■ **Your goal**: Please copy exactly the lines from the top of the data through the line containing "amorphous GeTeSe (atomic ratio Ge:Te:Se = 25:41.2:33.8)", and nothing else.

■ **Extracted information**:
------------

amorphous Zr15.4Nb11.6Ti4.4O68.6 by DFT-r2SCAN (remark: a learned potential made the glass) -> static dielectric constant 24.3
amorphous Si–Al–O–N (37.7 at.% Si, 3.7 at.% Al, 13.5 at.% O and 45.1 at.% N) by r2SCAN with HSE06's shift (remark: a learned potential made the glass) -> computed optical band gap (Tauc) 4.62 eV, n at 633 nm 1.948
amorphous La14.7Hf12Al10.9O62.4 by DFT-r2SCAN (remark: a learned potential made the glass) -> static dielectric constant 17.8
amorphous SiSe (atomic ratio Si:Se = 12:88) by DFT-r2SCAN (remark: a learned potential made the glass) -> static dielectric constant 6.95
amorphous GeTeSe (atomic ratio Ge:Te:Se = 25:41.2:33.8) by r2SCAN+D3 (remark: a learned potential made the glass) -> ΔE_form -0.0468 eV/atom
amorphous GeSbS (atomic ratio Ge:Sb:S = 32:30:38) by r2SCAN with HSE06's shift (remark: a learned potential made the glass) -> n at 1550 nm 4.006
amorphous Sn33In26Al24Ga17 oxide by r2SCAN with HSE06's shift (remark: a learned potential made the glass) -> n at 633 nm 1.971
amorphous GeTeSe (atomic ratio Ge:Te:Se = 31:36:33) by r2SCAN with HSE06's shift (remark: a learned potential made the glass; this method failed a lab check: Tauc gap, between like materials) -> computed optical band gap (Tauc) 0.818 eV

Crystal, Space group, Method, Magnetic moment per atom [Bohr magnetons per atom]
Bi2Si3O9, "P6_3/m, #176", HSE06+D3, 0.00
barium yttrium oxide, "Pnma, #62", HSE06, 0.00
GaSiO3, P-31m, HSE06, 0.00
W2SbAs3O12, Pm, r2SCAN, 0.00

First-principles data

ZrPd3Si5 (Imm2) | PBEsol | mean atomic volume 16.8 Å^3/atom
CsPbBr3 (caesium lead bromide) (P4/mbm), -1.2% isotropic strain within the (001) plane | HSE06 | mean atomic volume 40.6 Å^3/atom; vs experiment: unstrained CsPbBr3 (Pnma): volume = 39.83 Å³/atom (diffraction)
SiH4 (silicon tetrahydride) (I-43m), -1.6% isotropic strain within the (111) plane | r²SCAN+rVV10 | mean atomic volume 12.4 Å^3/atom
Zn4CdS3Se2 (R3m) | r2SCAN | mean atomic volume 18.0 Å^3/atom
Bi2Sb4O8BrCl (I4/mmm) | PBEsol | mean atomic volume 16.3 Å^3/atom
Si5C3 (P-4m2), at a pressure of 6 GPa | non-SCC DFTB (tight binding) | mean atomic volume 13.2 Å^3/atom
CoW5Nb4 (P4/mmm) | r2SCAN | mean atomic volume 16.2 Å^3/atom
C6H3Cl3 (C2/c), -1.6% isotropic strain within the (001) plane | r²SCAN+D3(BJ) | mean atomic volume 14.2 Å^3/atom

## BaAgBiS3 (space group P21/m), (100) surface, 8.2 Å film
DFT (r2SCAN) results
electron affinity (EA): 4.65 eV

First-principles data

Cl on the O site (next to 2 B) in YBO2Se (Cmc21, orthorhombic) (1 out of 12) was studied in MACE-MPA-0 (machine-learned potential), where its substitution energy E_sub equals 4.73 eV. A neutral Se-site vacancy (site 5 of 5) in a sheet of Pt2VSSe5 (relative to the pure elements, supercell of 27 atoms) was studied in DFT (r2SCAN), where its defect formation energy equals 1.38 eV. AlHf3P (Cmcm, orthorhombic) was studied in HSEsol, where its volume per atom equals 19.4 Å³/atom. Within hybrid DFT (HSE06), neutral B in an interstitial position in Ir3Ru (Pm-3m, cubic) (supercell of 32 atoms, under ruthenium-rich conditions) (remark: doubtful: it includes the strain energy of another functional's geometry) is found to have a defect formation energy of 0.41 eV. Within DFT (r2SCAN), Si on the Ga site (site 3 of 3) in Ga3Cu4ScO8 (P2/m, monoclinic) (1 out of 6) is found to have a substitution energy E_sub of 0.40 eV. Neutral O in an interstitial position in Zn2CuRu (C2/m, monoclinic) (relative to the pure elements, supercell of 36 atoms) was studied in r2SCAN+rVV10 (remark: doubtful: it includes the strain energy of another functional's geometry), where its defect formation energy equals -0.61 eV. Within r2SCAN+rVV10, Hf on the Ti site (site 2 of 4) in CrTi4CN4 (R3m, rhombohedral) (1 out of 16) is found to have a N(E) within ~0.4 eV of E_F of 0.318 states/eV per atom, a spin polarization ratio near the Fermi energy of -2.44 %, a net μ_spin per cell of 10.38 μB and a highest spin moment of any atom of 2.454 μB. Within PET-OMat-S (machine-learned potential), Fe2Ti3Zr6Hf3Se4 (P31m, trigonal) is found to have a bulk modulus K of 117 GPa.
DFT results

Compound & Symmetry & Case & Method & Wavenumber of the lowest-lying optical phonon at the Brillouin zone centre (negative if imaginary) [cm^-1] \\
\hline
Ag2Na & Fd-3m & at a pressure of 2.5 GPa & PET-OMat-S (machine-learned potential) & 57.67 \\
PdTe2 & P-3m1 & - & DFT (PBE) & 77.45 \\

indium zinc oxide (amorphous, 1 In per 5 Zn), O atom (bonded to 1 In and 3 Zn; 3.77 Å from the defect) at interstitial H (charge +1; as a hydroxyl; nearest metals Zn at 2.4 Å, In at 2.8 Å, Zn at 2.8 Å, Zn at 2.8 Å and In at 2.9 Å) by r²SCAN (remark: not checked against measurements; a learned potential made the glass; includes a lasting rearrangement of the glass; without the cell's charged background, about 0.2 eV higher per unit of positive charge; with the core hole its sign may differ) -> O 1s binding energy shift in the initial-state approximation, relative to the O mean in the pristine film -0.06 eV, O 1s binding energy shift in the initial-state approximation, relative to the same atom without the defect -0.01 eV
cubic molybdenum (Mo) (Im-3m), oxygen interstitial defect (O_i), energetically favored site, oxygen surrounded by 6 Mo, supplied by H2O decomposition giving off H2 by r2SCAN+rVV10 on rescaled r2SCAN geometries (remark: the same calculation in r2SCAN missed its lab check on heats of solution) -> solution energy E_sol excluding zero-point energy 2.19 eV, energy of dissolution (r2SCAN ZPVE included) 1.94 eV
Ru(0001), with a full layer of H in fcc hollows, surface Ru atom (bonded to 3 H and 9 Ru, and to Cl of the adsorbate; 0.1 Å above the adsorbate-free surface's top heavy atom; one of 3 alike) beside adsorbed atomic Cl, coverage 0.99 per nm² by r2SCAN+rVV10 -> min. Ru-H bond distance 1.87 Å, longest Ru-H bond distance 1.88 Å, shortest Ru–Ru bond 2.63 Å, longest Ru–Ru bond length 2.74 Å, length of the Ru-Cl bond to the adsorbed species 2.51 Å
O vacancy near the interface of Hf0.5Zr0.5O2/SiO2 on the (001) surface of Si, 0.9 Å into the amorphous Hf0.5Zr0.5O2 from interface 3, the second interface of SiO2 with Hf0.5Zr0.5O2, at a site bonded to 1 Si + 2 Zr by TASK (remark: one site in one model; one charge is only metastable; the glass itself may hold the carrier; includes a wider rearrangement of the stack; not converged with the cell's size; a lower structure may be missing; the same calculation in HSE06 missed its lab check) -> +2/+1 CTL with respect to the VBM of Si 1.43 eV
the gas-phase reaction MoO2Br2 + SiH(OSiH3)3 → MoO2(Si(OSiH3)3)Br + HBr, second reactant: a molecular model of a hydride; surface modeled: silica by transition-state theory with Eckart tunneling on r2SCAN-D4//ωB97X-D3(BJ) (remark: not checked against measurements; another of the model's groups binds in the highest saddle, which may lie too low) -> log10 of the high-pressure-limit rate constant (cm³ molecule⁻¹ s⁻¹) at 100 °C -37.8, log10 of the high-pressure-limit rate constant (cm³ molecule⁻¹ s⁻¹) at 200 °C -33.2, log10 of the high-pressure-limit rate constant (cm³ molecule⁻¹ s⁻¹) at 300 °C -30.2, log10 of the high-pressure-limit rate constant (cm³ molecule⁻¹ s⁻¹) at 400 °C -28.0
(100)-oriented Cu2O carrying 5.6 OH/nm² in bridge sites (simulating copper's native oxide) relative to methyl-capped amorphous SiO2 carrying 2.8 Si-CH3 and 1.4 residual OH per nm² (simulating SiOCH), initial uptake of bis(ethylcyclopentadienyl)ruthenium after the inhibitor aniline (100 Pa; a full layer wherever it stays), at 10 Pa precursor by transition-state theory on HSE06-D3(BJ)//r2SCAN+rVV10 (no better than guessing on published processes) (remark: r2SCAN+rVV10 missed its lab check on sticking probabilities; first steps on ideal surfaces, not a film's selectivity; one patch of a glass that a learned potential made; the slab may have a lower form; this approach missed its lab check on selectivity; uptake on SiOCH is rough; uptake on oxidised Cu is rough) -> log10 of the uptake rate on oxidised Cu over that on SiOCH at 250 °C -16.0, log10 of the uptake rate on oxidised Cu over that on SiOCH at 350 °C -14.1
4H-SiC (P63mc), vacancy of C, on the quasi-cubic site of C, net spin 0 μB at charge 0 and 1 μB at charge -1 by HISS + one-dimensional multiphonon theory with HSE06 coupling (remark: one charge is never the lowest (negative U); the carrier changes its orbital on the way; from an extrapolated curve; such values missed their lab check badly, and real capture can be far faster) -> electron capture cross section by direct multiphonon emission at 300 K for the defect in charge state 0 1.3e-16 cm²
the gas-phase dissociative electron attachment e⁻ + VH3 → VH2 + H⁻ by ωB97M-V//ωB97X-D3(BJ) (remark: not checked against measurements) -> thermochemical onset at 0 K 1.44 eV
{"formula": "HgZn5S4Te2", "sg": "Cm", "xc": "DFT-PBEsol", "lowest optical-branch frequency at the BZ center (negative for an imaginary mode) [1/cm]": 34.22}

------------

■ **Output for this exercise**:
amorphous Zr15.4Nb11.6Ti4.4O68.6 by DFT-r2SCAN (remark: a learned potential made the glass) -> static dielectric constant 24.3
amorphous Si–Al–O–N (37.7 at.% Si, 3.7 at.% Al, 13.5 at.% O and 45.1 at.% N) by r2SCAN with HSE06's shift (remark: a learned potential made the glass) -> computed optical band gap (Tauc) 4.62 eV, n at 633 nm 1.948
amorphous La14.7Hf12Al10.9O62.4 by DFT-r2SCAN (remark: a learned potential made the glass) -> static dielectric constant 17.8
amorphous SiSe (atomic ratio Si:Se = 12:88) by DFT-r2SCAN (remark: a learned potential made the glass) -> static dielectric constant 6.95
amorphous GeTeSe (atomic ratio Ge:Te:Se = 25:41.2:33.8) by r2SCAN+D3 (remark: a learned potential made the glass) -> ΔE_form -0.0468 eV/atom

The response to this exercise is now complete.